LANDOVER, Md. (Nov. 27, 2005) -- Instead of crowing about a victory against his former team, Marty Schottenheimer decided once and for all to proclaim LaDainian Tomlinson the greatest running back ever.
"I believe with a certainty, in my opinion, he is the finest running back I have ever seen in professional football," Schottenheimer said. "And I know people say: 'Well what about Jim Brown? And what about Gale Sayers?' That's all well and good, but I tell you what, in the era that we're in now, where you have defensive linemen that weigh 300 pounds and run 4.75, and these mammoth guys that are playing linebacker, I think with a certainty, in my opinion, he is the finest running back that I have ever seen."
"We found something that was working," Brees said, "and we stuck with it."
Tomlinson became the seventh player to rush for 1,000 yards in each of his first five seasons. He accepted Schottenheimer's praise with modesty, but he hinted at better things to come.
"I'm only in my fifth year, and we still have five games to go down the stretch, and the offensive line is just now getting healthy," Tomlinson said, "so I'm looking forward to what we have here in the future."
Schottenheimer also became the second ex-Redskins coach in two weeks to stick it to his former team. Norv Turner was emotional after getting revenge on owner Dan Snyder when the Oakland Raiders won 16-13 last week, but Schottenheimer said he had no particular "anxiousness or nostalgia" because he was in Washington for only one year.
"Whatever emotions he has, he made that second to winning the game for the Chargers," right guard Mike Goff said. "We knew what was at stake. It was good to win one for the coach."
The Redskins (5-6) were distraught, their playoff hopes all but erased after losing a late fourth-quarter lead for the third consecutive week. The critical play this time was an obvious tackle-from-behind holding penalty on center Casey Rabach that forced kicker John Hall to try a 52-yard field goal -- beyond his range when he was practicing before the game -- with 30 seconds left.

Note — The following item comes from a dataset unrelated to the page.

DFT results

Task: estimate the DFT (PBEsol) result for H atom adsorption on the (0001) surface of hexagonal elemental ruthenium (space group P63/mmc) (unreconstructed vicinal (01-19) surface, close-packed B steps (triangular microfacet) alternating with A steps, mean terrace width 10.5 Å, H adsorbed in an fcc hollow site at the terrace center, bound to 3 terrace Ru atoms, one H per 8.1 Å of step length) (remark: converged only to about 0.04 eV).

The attempt was wide right and a little short, Hall's first miss of the season after a 9-for-9 start.
"I'm just trying to figure out where we go from here," said linebacker LaVar Arrington, speaking slowly with eyes glazed. "This one's got me confused. We're just letting them get away, the same way, over and over again."
"That's about three of the toughest losses I've been through," Gibbs said. "This is going to be a real test for us. We'll see what we're made of here."

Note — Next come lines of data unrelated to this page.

First-principles data

S2Sn (space group Fm-3m) | MS1 | density of states within about 0.4 eV of the Fermi level 0.800 states/eV per atom
perovskite LaO3Sc, Hf on the Sc site, 1 out of 8 | vdW-DF-cx (remark: doubtful: it includes the strain energy of another functional's geometry) | substitution energy 1.75 eV
AuKTe (space group P63/mmc) | r²SCAN+rVV10 | formation energy -0.74 eV/atom
Ca2Cu3Ge4Zn (space group P-4m2), neutral B interstitial defect, supercell size: 30 atoms | HSEsol | density of states within about 0.4 eV of the Fermi level 0.269 states/eV per atom
Cd2Mg2S3Se (space group Cm), neutral Mg monovacancy (next to 3 S and 1 Se), supercell size: 32 atoms | HSE06 | computed widest gap near the Fermi level 1.085 eV | computed gap between filled and empty levels 0.750 eV | net spin moment of the cell 2 μB | largest spin moment on one atom 0.323 μB
K2Se4SnTh (space group P2/m), neutral Th monovacancy, supercell size: 32 atoms | HSE06 | computed widest gap near the Fermi level 1.363 eV | computed gap between filled and empty levels 1.225 eV
Y2ZnMnO6 (space group C2/m), V substituting for Mn, 1 in 4 | r²SCAN+rVV10 | substitution energy -1.29 eV
AuMgSb (space group F-43m), (110) facet, 9.1 Å thick film | v2-sregTM | density of states within about 0.2 eV of the Fermi level 0.157 states/eV per atom
MoS8TiV2 (space group Pmm2), Pb on the vanadium site (site 2 of 2), 1 out of 4 | r²SCAN+rVV10 | density of states within about 0.4 eV of the Fermi level 0.428 states/eV per atom | spin polarisation near the Fermi level 30.35 % | net spin moment of the cell 3.005 μB | largest spin moment on one atom 1.067 μB
inverse spinel In2MgO4 (space group Imma) | r2SCAN | computed widest gap near the Fermi level 2.013 eV | computed gap between filled and empty levels 2.013 eV
La3Zn2Ga (space group P4/mmm), Li substituting for Zn, 1 in 8 | MGGAC | density of states within about 0.4 eV of the Fermi level 0.863 states/eV per atom
CaNbO6V (space group Cm) | LDA (remark: doubtful: it includes the strain energy of another functional's geometry) | energy of mixing from CaV2O6 and CaNb2O6 in the C2/m structure 5.941 meV/atom
BiPd2 (space group P-62m) | PET-MAD-S 1.6 (machine-learned potential) | formation energy -0.18 eV/atom
Ti4TaRu (space group C2/m) | PBEsol | density of states within about 0.2 eV of the Fermi level 1.215 states/eV per atom | shear modulus (Hill average) 63.53 GPa | Young's modulus (Hill average) 168.5 GPa | Poisson's ratio (Hill average) 0.326 | longitudinal speed of sound in a polycrystal 5.449 km/s | transverse speed of sound in a polycrystal 2.770 km/s
In3S2Se2 (space group C2/m), (010) facet, 9.6 Å thick film | HSE06 (remark: doubtful: it includes the strain energy of another functional's geometry) | surface energy 0.27 J/m2
NScZr (space group P3m1), P on the N site, 1 out of 9 | r²SCAN+D3(BJ)-ATM | substitution energy 1.82 eV
CuV3 (space group Cmmm), (010) facet, 9.7 Å thick film | optB88-vdW | computed band gap 0.00 eV
Ta4Mo (space group R-3m), (0001) surface, 14.1 Å film | r2SCAN | work function 3.59 eV
Y2HfPt3Si4 (space group P-4m2), Ni substituting for Pt (8-fold site), 1 in 9 | HISS | density of states within about 0.4 eV of the Fermi level 0.249 states/eV per atom
B4Mo2Ti3W (space group Amm2), neutral B monovacancy (site 1 of 3), supercell size: 30 atoms | OFR2 | density of states within about 0.4 eV of the Fermi level 0.444 states/eV per atom
Y3CuO (space group Cmcm), neutral Cu vacancy, 30-atom cell | HSEsol | density of states within about 0.4 eV of the Fermi level 0.639 states/eV per atom
AlCuSe2 (space group P42/m) | r²SCAN+D3(BJ) | computed band gap 2.55 eV [expt.: AlCuSe2 (I-42d): band gap = 2.61 eV (diffuse reflectance)]
At3La (space group Cmcm), two-dimensional structure, 2L | LDA | hole mass (harmonic mean over directions) 0.335 m_e
Al3In2O8 (space group C2/m) | r2SCAN | volume 10.5 Å³/atom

The Redskins lost despite winning the turnover battle 3-0. They were tied for last in the league with a minus-13 differential entering the game, but Carlos Rogers, Shawn Springs and Walt Harris got the team's first interceptions by cornerbacks this season. Springs' pick put the ball at San Diego's 31 with 1:04 left, before Rabach's holding penalty.
"It was a roller-coaster ride," Brees said, "to come on the road and play as inconsistently as we did, but then just to find a way at the end. It wasn't pretty, but we've found ourselves on the other side of these quite a few times in the past."
- San Diego DE DeQuincy Scott left the game with a lower-leg injury.
- Redskins DT Joe Salave'a aggravated a foot injury. DT Cornelius Griffin returned after missing three games with a hip injury.
- San Diego LT Roman Oben (foot) missed his third consecutive game.
- K Nate Kaeding, 14-for-15 coming into the game, missed two of three field-goal attempts.
- Due to injuries, Santana Moss started the game as the only active Washington wideout with more than five catches on the season.
- The Redskins have lost 10 straight to AFC teams.